Rawleigh East, witness for appellants, testified that he lived next to the Tidwell residence and was at home sick the night of the fire and had been up back and forth to the bathroom and heard a noise like some one walking on Tidwell's porch, but went back to bed. About an hour later he was up and heard something drop, but thought it was on his front porch, heard it again in about five minutes. When he came out of the bathroom he distinctly heard a roaring noise, saw the flames coming through the windows of the Tidwell house. This was about 1:30 a.m. After about fifteen minutes he came out on the porch and saw flames coming out of the windows upstairs. He thought he heard Tidwell or some of his roomers coming in from work. It was about an hour after he heard the noise on the porch until he saw the fire. The fire appeared to be bigger downstairs than upstairs.
There was other testimony on behalf of appellees corroborative of their testimony that the value of the residence, pool room equipment and household goods was in excess of the amount of the insurance carried. There was likewise testimony on the part of appellants *629 placing the value of the residence and its contents at a value less than the total amount of insurance carried. We think it would serve no useful purpose to set out further the conflicting testimony as to these values since it would unduly extend this opinion.
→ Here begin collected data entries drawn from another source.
SiGe₅N₈ [Pm], C replacing N (site 4 of 8), 1 in 16 by HSE06@PBE (remark: doubtful) -> calculated largest energy gap near the Fermi level 1.984 eV
Ruddlesden–Popper Ba₃Zr₂O₇, neutral vacancy on the O sublattice (site 2 of 3), 24-atom cell by HSEsol -> calculated largest energy gap near the Fermi level 2.942 eV, calculated energy of the lowest unoccupied state relative to the highest occupied state 0.000 eV
LiOH, neutral vacancy on the Li sublattice in a sheet, 24-atom cell by HSE06@PBE -> calculated largest energy gap near the Fermi level 3.334 eV, calculated energy of the lowest unoccupied state relative to the highest occupied state 2.339 eV, total spin moment per cell 1 μ_B, highest spin moment of any atom 0.288 μ_B
In₂GaAl₂P₅ [R3m], Si replacing In (site 1 of 2), 1 in 8 by r2SCAN -> calculated largest energy gap near the Fermi level 1.259 eV, calculated energy of the lowest unoccupied state relative to the highest occupied state 0.000 eV
GeSiO₄ [Pmn2₁], neutral Si-on-Ge antisite, 48-atom cell by HSE06@PBE -> calculated largest energy gap near the Fermi level 4.957 eV, calculated energy of the lowest unoccupied state relative to the highest occupied state 4.957 eV
BaTiO₃ [Amm2], neutral vacancy on the O sublattice (site 1 of 2), under -2.4% of biaxial strain in the (001) plane, 30-atom cell by PBE (remark: doubtful: the moment doesn't fit the electron count, so bands are partly filled on this k-mesh) -> calculated largest energy gap near the Fermi level 1.894 eV, calculated energy of the lowest unoccupied state relative to the highest occupied state 0.000 eV; vs observed: BaTiO3 (perovskite): band gap 3.2 eV (approximate, undoped)
MnNiF₄ [Cmmm] by RPBE -> calculated largest energy gap near the Fermi level 0.783 eV, calculated energy of the lowest unoccupied state relative to the highest occupied state 0.748 eV
GeSb₂Te₄ [R3m], neutral vacancy on the Sb sublattice (site 1 of 2), 28-atom cell by LAK -> calculated largest energy gap near the Fermi level 0.356 eV, calculated energy of the lowest unoccupied state relative to the highest occupied state 0.000 eV
2H-MoTe2 [P63/mmc], Bi substituting for Te, 1 in 16 by PBE -> calculated largest energy gap near the Fermi level 0.523 eV, calculated energy of the lowest unoccupied state relative to the highest occupied state 0.000 eV; vs observed: undoped MoTe2 (2H (alpha), P63/mmc): band gap 0.96 eV (77 K, scanning tunneling spectroscopy)
B₄N₃P [Cm] by r2SCAN+D3(BJ) -> calculated largest energy gap near the Fermi level 1.023 eV, calculated energy of the lowest unoccupied state relative to the highest occupied state 1.023 eV
In₇GaAsSb₇ [P1] by HSE06 -> calculated largest energy gap near the Fermi level 0.248 eV, calculated energy of the lowest unoccupied state relative to the highest occupied state 0.248 eV
H₄MnO₂Cl₂ [C2/m], Br replacing Cl, 1 in 8 by r2SCAN (remark: not the ground state) -> calculated largest energy gap near the Fermi level 3.033 eV, calculated energy of the lowest unoccupied state relative to the highest occupied state 3.033 eV
K₂TaNbO₆ [P4/mmm] by HSE06@PBE -> calculated largest energy gap near the Fermi level 3.494 eV, calculated energy of the lowest unoccupied state relative to the highest occupied state 3.494 eV; vs observed: KTa0.5Nb0.5O3 (alloy): band gap 3.6 eV
Ga₅ScN₆ [R3] by PBE -> calculated largest energy gap near the Fermi level 2.204 eV, calculated energy of the lowest unoccupied state relative to the highest occupied state 2.204 eV
Sc₂Y₂AlN₅ [R3m], neutral vacancy on the Y sublattice (site 1 of 2), 30-atom cell by PBEsol (remark: doubtful: the moment doesn't fit the electron count, so bands are partly filled on this k-mesh) -> calculated largest energy gap near the Fermi level 0.809 eV, calculated energy of the lowest unoccupied state relative to the highest occupied state 0.000 eV
BiSb₃SeTe₅ [R3m], N replacing Se, 1 in 4 by rev-vdW-DF2 -> calculated largest energy gap near the Fermi level 0.318 eV, calculated energy of the lowest unoccupied state relative to the highest occupied state 0.000 eV
CsSb2Se4 [P-1] by mBJ -> calculated largest energy gap near the Fermi level 1.202 eV, calculated energy of the lowest unoccupied state relative to the highest occupied state 1.202 eV
WMoO₄ [P6̄m2], neutral O interstitial, 24-atom cell by LDA -> calculated largest energy gap near the Fermi level 0.483 eV, calculated energy of the lowest unoccupied state relative to the highest occupied state 0.483 eV
corderoite (Hg₃S₂Cl₂), Se replacing Cl, 12.5% Se by r2SCANh (remark: doubtful) -> calculated largest energy gap near the Fermi level 1.558 eV; vs observed: undoped Hg3S2Cl2 (I213): band gap 2.56 eV (indirect)
Hf3Si3N8 [R3] by PBE -> calculated largest energy gap near the Fermi level 2.764 eV, calculated energy of the lowest unoccupied state relative to the highest occupied state 2.764 eV
Sc₃InN₄ [Pm3̄m] by mBJ -> calculated largest energy gap near the Fermi level 1.195 eV, calculated energy of the lowest unoccupied state relative to the highest occupied state 1.195 eV
Al₂PAs [R3m], Cd replacing Al (next to 4 As), 1 in 16 by PBEsol+D3 (remark: doubtful: the moment doesn't fit the electron count, so bands are partly filled on this k-mesh) -> calculated largest energy gap near the Fermi level 0.833 eV, calculated energy of the lowest unoccupied state relative to the highest occupied state 0.000 eV
HfTi₃O₈ [P2] by HSE06 -> calculated largest energy gap near the Fermi level 4.392 eV, calculated energy of the lowest unoccupied state relative to the highest occupied state 4.392 eV
2H-MoS2 [P63/mmc], under +1.5% of biaxial strain in the (0001) plane by PW91 -> calculated largest energy gap near the Fermi level 0.732 eV, calculated energy of the lowest unoccupied state relative to the highest occupied state 0.732 eV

To sum up the testimony, we think the following facts stand out as practically undisputed: The three policies of insurance in question were procured by appellees within a few days of the fire in question and prior to their procurement the property was uninsured. All of this property had been under mortgage for several years. The mortgages on the personal property had been foreclosed and title subject to vest in the mortgage-holders. The mortgage on the residence was in process of foreclosure. Tidwell tried diligently to secure a loan to pay off the mortgage on the residence, even to the point of offering a $100 bonus, but was unsuccessful. The $25 advanced by Tidwell to Smith on the bonus, at the request of Tidwell, was returned to him and he immediately turned it over to his wife, Mary Tidwell, who used it to secure the $2,000 policy on the residence just seven days before the fire. Just a few days before the fire the residence had been practically divested of all sheets, linens, and bed covering and most of the wearing apparel of appellees. The firemen on reaching the fire found that it had gained more headway than usual on such fire calls. There had been a fire upstairs and one downstairs. Old newspapers were found stuffed under and about the pool tables in the dining room where the fire occurred downstairs.
Upon careful consideration of this testimony and other facts and circumstances of probative value as presented in this record, we have reached the conclusion that a finding that the fire was not caused by Tidwell is contrary to a preponderance of the testimony.
We conclude, therefore, that the decree must be reversed and as to appellant, Franklin Fire Insurance Company, it is dismissed here, but as to appellant, Westchester Fire Insurance Company, the decree is reversed and remanded with directions to foreclose the mortgage *630 executed by Tidwell and wife to Dr. J. Young, deceased, and assigned by the administratrix of his estate to the Westchester Fire Insurance Company.